WORK INSTRUCTIONS | Copies of all lines that contain "Fermi" are needed; take them from the data below.

===== DATASET CONTENT

First-principles data

| compound | space group | case | functional | result | experiment |
|---|---|---|---|---|---|
| tetragonal Ca₈Sb₅Te | I-4 | - | r2SCAN+rVV10 | states at the Fermi level per eV per atom of its element (Ca 3d) 0.19; states at the Fermi level per eV per atom of its element (Sb 5s) 0.003; states at the Fermi level per eV per atom of its element (Sb 5p) 0.89; states at the Fermi level per eV per atom of its element (Te 5s) 0.003; states at the Fermi level per eV per atom of its element (Te 5p) 0.13 | - |
| Ca3GaGe3 | Imm2 | - | r²SCAN | permittivity at 633 nm (ε1) 8.1; permittivity at 633 nm (ε2) 7.9 | - |
| NaTl3Cu4Te2O12 | C2/m | - | r2SCAN+U | electrons per atom (filled shells, Te 5s) 0.7; band centre from the valence band top (filled shells, Te 5s) -9.68 eV; electrons per atom (filled shells, Te 5p) 1.3; band centre from the valence band top (filled shells, Te 5p) -5.60 eV; electrons per atom (filled shells, O 2p) 5.0; band centre from the valence band top (filled shells, O 2p) -2.93 eV | - |
| C17H8Br2F4O2 | P-1 | - | r2SCAN+rVV10 | distance to the next valence band 0.13 eV | - |
| orthorhombic CsK₄Br₅ | Immm | - | r2SCAN+rVV10 | mean Bader charge (Cs) 0.81 e; mean Bader charge (K) 0.84 e; mean Bader charge (Br) -0.84 e | - |
| tetragonal W₂RuB₂ | P4/mnc | Mössbauer hyperfine parameters of 99Ru | r²SCAN | isomer shift against Ru metal (Ru) -0.13 mm/s; quadrupole coupling (Ru) -0.02 mm/s; field gradient Vzz (Ru) -0.31 ×10²¹ V/m²; field gradient's asymmetry (Ru) 0.00 | - |
| CsGdMnS3 | Cmcm | - | r2SCAN+rVV10 | nearest neighbours (Mn–S) 2.35 Å; nearest neighbours (Gd–S) 2.78 Å; nearest neighbours (Cs–S) 3.52 Å | - |
| tetragonal RbMgBrCl₂ | P4/mmm | - | r2SCAN+rVV10 | distance to the next valence band 0.00 eV | - |
| tetragonal Cs₃Sr₂Cl₇ | I4/mmm | - | r2SCAN+rVV10 | electron mass (in the ab plane) 0.43 m_e; electron mass (along c) 0.52 m_e | - |
| magnetoplumbite-type SrFe₁₂O₁₉ | - | - | r2SCAN+U | energy above hull 1 meV/atom; density 5.07 g/cm³ | density = 5.11 g/cm³ (magnetoplumbite (M-type), 298 K, theoretical density from cell dimensions) |
| monoclinic NaYVO₄F | C2/m | - | r²SCAN | volume 13.2 Å³ per atom | - |
| monoclinic Rb₃K₂IO₆ | C2/m | - | r²SCAN | elastic constant (C44) 6.3 GPa; elastic constant (C55) 24.7 GPa; elastic constant (C66) 21.2 GPa; elastic constant (C15) 9.9 GPa; elastic constant (C25) -3.6 GPa; elastic constant (C35) 4.4 GPa | - |
| monoclinic Mg₂GaAs | Cm | - | r²SCAN | mean Bader basin volume (Mg) 7.3 Å³; mean Bader basin volume (Ga) 27.7 Å³; mean Bader basin volume (As) 44.6 Å³ | - |
| orthorhombic MgCo₂Mn₂O₈ | Imm2 | - | r2SCAN+U | distance to the next valence band of its spin 0.06 eV | - |
| tetragonal Nb₂Fe | I4/mcm | - | r²SCAN | nearest neighbours (Fe–Fe) 2.48 Å; nearest neighbours (Nb–Fe) 2.64 Å | - |
| trigonal Tl₃AgMn₂Cl₈ | P-3m1 | - | r2SCAN+U+rVV10 | field gradient Vzz (Ag) -3.02 ×10²¹ V/m²; field gradient's asymmetry (Ag) 0.00; field gradient Vzz (Mn) -3.23 ×10²¹ V/m²; field gradient's asymmetry (Mn) 0.00; quadrupole coupling size (Mn) 25.8 MHz; highest NQR line (Mn) 7.73 MHz | - |
| trigonal NaAgGeF₆ | P-31c | - | r²SCAN | volume 14.0 Å³ per atom | - |
| AuZrTe2 | Amm2 | - | r2SCAN+rVV10 | nearest neighbours (Au–Te) 2.85 Å; nearest neighbours (Au–Zr) 2.89 Å | - |
| monoclinic CaY₅Sb₆ | C2/m | - | r2SCAN+rVV10 | mean Bader basin volume (Ca) 14.5 Å³; mean Bader basin volume (Y) 16.9 Å³; mean Bader basin volume (Sb) 43.3 Å³ | - |
| rhombohedral Cs₂Cu₃SnF₁₂ | R-3m | - | r2SCAN+U | nearest neighbours (Cu–F) 1.90 Å; nearest neighbours (Sn–F) 1.98 Å; nearest neighbours (Cs–F) 3.10 Å | - |
| orthorhombic RbZnNpS₃ | Cmcm | - | r2SCAN+rVV10 | formation energy -1.59 eV per atom | - |
| trigonal Bi₄InSe₇ | P-3m1 | - | r2SCAN+rVV10 | electrons per atom (filled shells, Se 4p) 4.5; band centre from the Fermi level (filled shells, Se 4p) -3.32 eV | - |
| CaMgAu2Al | I-4m2 | - | r²SCAN | colour CIELAB (L*) 89; colour CIELAB (a*) 1; colour CIELAB (b*) 9; colour CIELAB (C*) 9 | - |
| MnPd5P | P4/mmm | - | r²SCAN | field gradient Vzz (Mn) -0.13 ×10²¹ V/m²; field gradient's asymmetry (Mn) 0.00; quadrupole coupling size (Mn) 0.998 MHz; highest NQR line (Mn) 0.299 MHz; field gradient Vzz (P) 0.57 ×10²¹ V/m²; field gradient's asymmetry (P) 0.00 | - |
DFT results

In₂GaAl₂Sb₅ in Imm2, No. 44; PBEsol (remark: doubtful: the gap is so narrow that the bands may be inverted); hole mass (harmonic mean over directions) 0.059 m_e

==========

EXERCISE ANSWER |
| tetragonal Ca₈Sb₅Te | I-4 | - | r2SCAN+rVV10 | states at the Fermi level per eV per atom of its element (Ca 3d) 0.19; states at the Fermi level per eV per atom of its element (Sb 5s) 0.003; states at the Fermi level per eV per atom of its element (Sb 5p) 0.89; states at the Fermi level per eV per atom of its element (Te 5s) 0.003; states at the Fermi level per eV per atom of its element (Te 5p) 0.13 | - |
| trigonal Bi₄InSe₇ | P-3m1 | - | r2SCAN+rVV10 | electrons per atom (filled shells, Se 4p) 4.5; band centre from the Fermi level (filled shells, Se 4p) -3.32 eV | - |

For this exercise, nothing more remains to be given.